I have a dataset with the following types of predictors:
- binary (e.g., gender),
- nominal with 3 categories,
- ordinal, and
- continuous
Question:
What is the best way to set up a regression model that includes these different types of variable?
I have a dataset with the following types of predictors:
What is the best way to set up a regression model that includes these different types of variable?
The lm() procedure in R handles the entire range of linear models, not just multiple regression. All you have to do is make sure your predictors are set up to be of the right type.
Binary is the special case of nominal where the number of levels is two.
Nominal variables must be set to mode factor. They can be coerced to factors from character variables by using factor().
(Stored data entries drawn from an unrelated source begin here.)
trigonal Al2MoTi3 (space group P-3m1) was studied in r²SCAN, where its electrical resistivity due to phonon scattering at 300 K in the direction of highest conductivity (r²SCAN plus any spin-orbit coupling correction) equals 57.32 μΩ-cm.
cubic BaPdSi (space group P213) was studied in r²SCAN, where its electrical resistivity due to phonon scattering at 300 K in the direction of highest conductivity (r²SCAN plus any spin-orbit coupling correction) equals 38.85 μΩ-cm.
Zr2BN (space group Cmcm) was studied in r²SCAN, where its electrical resistivity due to phonon scattering at 300 K in the direction of highest conductivity (r²SCAN plus any spin-orbit coupling correction) equals 25.67 μΩ-cm.
Within r²SCAN, monoclinic N5Zr6 (space group C2/m) is found to have an electrical resistivity due to phonon scattering at 300 K in the direction of highest conductivity (r²SCAN plus any spin-orbit coupling correction) of 38.23 μΩ-cm.
tetragonal CaPd8 (space group I4/mmm) was studied in r²SCAN, where its electrical resistivity due to phonon scattering at 300 K in the direction of highest conductivity (r²SCAN plus any spin-orbit coupling correction) equals 14.47 μΩ-cm.
Within r²SCAN, Nb2MoB2 (space group P4/mbm) is found to have an electrical resistivity due to phonon scattering at 300 K in the direction of highest conductivity (r²SCAN plus any spin-orbit coupling correction) of 14.04 μΩ-cm.
Within r²SCAN, hexagonal Al2Ge2Na (space group P63/mmc) is found to have an electrical resistivity due to phonon scattering at 300 K in the direction of highest conductivity (r²SCAN plus any spin-orbit coupling correction) of 27.29 μΩ-cm.
tetragonal CoGe3Sr (space group I4mm) was studied in r²SCAN, where its electrical resistivity due to phonon scattering at 300 K in the direction of highest conductivity (r²SCAN plus any spin-orbit coupling correction) equals 20.38 μΩ-cm.
Within r²SCAN, orthorhombic AlScTc (space group Imma) is found to have an electrical resistivity due to phonon scattering at 300 K in the direction of highest conductivity (r²SCAN plus any spin-orbit coupling correction) of 22.87 μΩ-cm.
Within r²SCAN, hexagonal AlSiTi6 (space group P-6m2) is found to have an electrical resistivity due to phonon scattering at 300 K in the direction of highest conductivity (r²SCAN plus any spin-orbit coupling correction) of 58.33 μΩ-cm.
orthorhombic BaGeNi2 (space group Pmmn) was studied in r²SCAN, where its electrical resistivity due to phonon scattering at 300 K in the direction of highest conductivity (r²SCAN plus any spin-orbit coupling correction) equals 11.75 μΩ-cm.
Within r²SCAN, ScTi4N5 (space group Immm) is found to have an electrical resistivity due to phonon scattering at 300 K in the direction of highest conductivity (r²SCAN plus any spin-orbit coupling correction) of 21.67 μΩ-cm.
Ti2NbC (space group C2/m) was studied in r²SCAN, where its electrical resistivity due to phonon scattering at 300 K in the direction of highest conductivity (r²SCAN plus any spin-orbit coupling correction) equals 25.91 μΩ-cm.
Within r²SCAN, hexagonal Ag2MgSr (space group P63/mmc) is found to have an electrical resistivity due to phonon scattering at 300 K in the direction of highest conductivity (r²SCAN plus any spin-orbit coupling correction) of 8.89 μΩ-cm.
La3Ni2Si2N3 (space group I4/mmm) was studied in r²SCAN, where its electrical resistivity due to phonon scattering at 300 K in the direction of highest conductivity (r²SCAN plus any spin-orbit coupling correction) equals 19.66 μΩ-cm.
Within r²SCAN, CaMg3Zn (space group P21/m) is found to have an electrical resistivity due to phonon scattering at 300 K in the direction of highest conductivity (r²SCAN plus any spin-orbit coupling correction) of 9.70 μΩ-cm.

Note that linear models use one of the levels as a baseline, so it effectively disappears. By default this will be the first in your list of levels. If you don't specify the order of the levels they will be put in alphabetic order. You can change the order using relevel().
For ordinal data you need them to be ordered factors. Use ordered() to coerce characters or factors to ordered factors.
For continuous predictors you want the predictor to be a double. Use double() to enforce this.
As the comments suggest, it is only by fully understanding and specifying your research design that you will establish what regression method best corresponds to your data.
In the case where your DV is a categorical variable, which seems likely if you are dealing with social data, I would recommend reading extensively from Long and Freese to make an informed choice. Long and Freese use Stata, but equivalent commands exist in both R and SPSS.